● **Task objective**:
Copy each line below in which the string "formation" appears.

● **Exercise input**:
== Segment start ==

Calculations on ordered Hf<sub>0.75</sub>Zr<sub>0.25</sub>O<sub>2</sub> (P-4m2, no. 115) with MS2 (remark: doubtful) yield a directional harmonic mean hole mass ⟨1/m<sub>h</sub>*⟩⁻¹ of 1.237 mₑ.
Calculations on Ca<sub>2</sub>TiSnO<sub>6</sub> (P4mm, no. 99) with SCAN (remark: doubtful) yield an effective mass of electrons of 0.73 mₑ.
Calculations on BN (P-6m2, no. 187) (+2% biaxial strain in the (0001) plane) with DFT-LDA yield a lowest Γ-point phonon frequency excluding acoustic modes (imaginary reported as negative) of 56.23 1/cm.
Calculations on Nb<sub>3</sub>MoS<sub>7</sub>Se (P3m1, no. 156) (+1.5% biaxial strain in the (0001) plane) with DFT-LDA yield a volume per atom of 19 A^3/atom.
Calculations on BiSb<sub>3</sub>Se<sub>3</sub>Te<sub>3</sub> (R3m, no. 160) (+1.6% biaxial strain in the (001) plane) with vdW-DF2 (remark: doubtful: the gap is so narrow that the bands may be crossed or inverted) yield a calculated energy band gap of 0.1 eV.
With PET-OMat-S+D3(BJ) (machine-learned potential), we obtain for Bi2In4SeTe8 (Cm) a formation energy from the elements of -0.3 eV per atom.
Calculations on Al<sub>3</sub>NAs<sub>2</sub> (I-4m2, no. 119) with r²SCAN yield a volume per atom of 18 A^3/atom.
With PET-OMAD-S (machine-learned potential), we obtain for Zr<sub>3</sub>Si<sub>3</sub>N<sub>8</sub> (R3, no. 146) (+2.4% biaxial strain in the (0001) plane) a strain-induced change in total energy of 9.941 meV/atom and an avg. in-plane stress (+ = tension) of 5.576 GPa.
With PET-MAD-S 1.6 (machine-learned potential), we obtain for CsZnF<sub>3</sub> (Pm-3m, no. 221) a volume per atom of 15 A^3/atom.
With DFT-LDA, we obtain for InAl<sub>3</sub>PAs<sub>3</sub> (Pm, no. 6) (-0.8% uniaxial strain along [001]) a calculated energy band gap of 1.0 eV.
Calculations on Zn<sub>3</sub>CdSn<sub>2</sub>O<sub>8</sub> (Pm, no. 6) (-1.2% uniaxial strain along [001]) with AM05 yield a calculated smallest direct gap of 0.771 eV.
Calculations on Mn<sub>2</sub>ZrTiO<sub>6</sub> (R3, no. 146) with LAK yield an effective mass of electrons of 2.58 mₑ.
With GGA-PBE, we obtain for CsLaTiNbO<sub>6</sub> (F-43m, no. 216) (remark: doubtful: it includes the strain energy of another functional's geometry) a formation energy from the elements of -2.7 eV per atom.
Calculations on ordered AlAs<sub>0.5</sub>Sb<sub>0.5</sub> (P3m1, no. 156) (-3% biaxial strain in the (0001) plane) with r²SCAN yield an ε<sub>⊥</sub> (normal to the (0001) plane) of 1.357 %.
With GGA-PBEsol, we obtain for LaLuCO (R3m, no. 160) a volume per atom of 16 A^3/atom.
Calculations on hcp Ag (P6<sub>3</sub>/mmc, no. 194) (+0.5% uniaxial strain along [0001]) with GGA-PBE (remark: without LO-TO splitting) yield a highest Γ-point phonon frequency of 156 1/cm.
Calculations on Au<sub>2</sub>ScGaS<sub>4</sub> (P-3m1, no. 164) with r2SCAN+D3(BJ) (remark: without LO-TO splitting) yield a highest Γ-point phonon frequency of 442 1/cm.
Calculations on ordered CoGe<sub>0.5</sub>Si<sub>0.5</sub> (P2<sub>1</sub>, no. 4) (-1.2% uniaxial strain along [001]) with GGA-PBEsol yield a d<sub>max</sub> from Si to its first coordination shell of 2.798 Å and an average lateral strain of 0.370 %.
With r2SCAN+D3(BJ)-ATM, we obtain for ordered Al<sub>0.5</sub>Ga<sub>0.5</sub>Sb (P3m1, no. 156) an effective mass of electrons of 0.07 mₑ.
Calculations on rock-salt HfN (-1.6% biaxial strain in the (001) plane) with GGA-PBE yield a lowest Γ-point phonon frequency excluding acoustic modes (imaginary reported as negative) of 470.0 1/cm.
Calculations on Ca<sub>3</sub>CdO<sub>4</sub> (Cmmm, no. 65) with r²SCAN yield a volume per atom of 14 A^3/atom.
With r²SCAN, we obtain for Pb<sub>3</sub>HfTi<sub>2</sub>O<sub>9</sub> (Cmmm, no. 65) (at 4 GPa) a lattice parameter a of 5.615 Å, a unit cell dimension b of 16.84 Å, a c-axis length of 3.993 Å, a mass per unit volume of 9.149 g/cm^3, an average nearest-neighbour interatomic distance of 2.090 Å and a smallest first-neighbour distance of oxygen of 1.907 Å.
With PET-OMat-S (machine-learned potential), we obtain for WVN<sub>2</sub> (C2/c, no. 15) (remark: without LO-TO splitting) a highest Γ-point phonon frequency of 670 1/cm.
With PET-OMat-S (machine-learned potential), we obtain for Ti<sub>3</sub>C<sub>2</sub>Al MAX phase a volume per atom of 13 A^3/atom.
Calculations on GeSiCSn (P3m1, no. 156) with GGA-PBE yield a DOS near E<sub>F</sub> (about ±0.2 eV) of 0.064 states/eV per atom.
With GGA-PBEsol, we obtain for NaAgH<sub>2</sub>O<sub>2</sub> (P2<sub>1</sub>2<sub>1</sub>2, no. 18) (+2% uniaxial strain along [100]) a lattice parameter a of 6.522 Å, a unit cell dimension b of 6.706 Å, a c-axis length of 2.942 Å, a mass per unit volume of 4.255 g/cm^3, an average nearest-neighbour interatomic distance of 1.391 Å and a smallest first-neighbour distance of sodium of 2.302 Å.
Calculations on a nanosheet of Sc<sub>2</sub>SeTe<sub>2</sub> with GGA-PBEsol yield an E<sub>vac</sub> − E<sub>CBM</sub> of 5.0 eV.
With GGA-PBEsol, we obtain for Sc<sub>2</sub>InAlO<sub>6</sub> (R3, no. 146) (at 6 GPa) a static ε<sub>r</sub> of 15.
With GGA-PBEsol, we obtain for Cs<sub>2</sub>KInI<sub>6</sub> (Fm-3m, no. 225) a volume per atom of 47 A^3/atom.
Calculations on LiNbO3-type MgTiO<sub>3</sub> (R3c, no. 161) with GGA-PBEsol yield an incompressibility of 171 GPa. Measurements on MgTiO3 (R-3) find a bulk modulus of 161 GPa (single crystal, high-pressure single-crystal X-ray diffraction).
With PET-OMat-S (machine-learned potential), we obtain for Sc3YGaN5 (Cm) an incompressibility of 167 GPa.
Calculations on BiFeAl₂O₆ (R3) with GGA-PBE (remark: not the ground state) yield a maximum local spin moment of 3.776 μB and a directional harmonic mean hole mass ⟨1/m<sub>h</sub>*⟩⁻¹ of 1.636 mₑ.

== Segment end ==

● **Expected answer**:
With PET-OMat-S+D3(BJ) (machine-learned potential), we obtain for Bi2In4SeTe8 (Cm) a formation energy from the elements of -0.3 eV per atom.
With GGA-PBE, we obtain for CsLaTiNbO<sub>6</sub> (F-43m, no. 216) (remark: doubtful: it includes the strain energy of another functional's geometry) a formation energy from the elements of -2.7 eV per atom.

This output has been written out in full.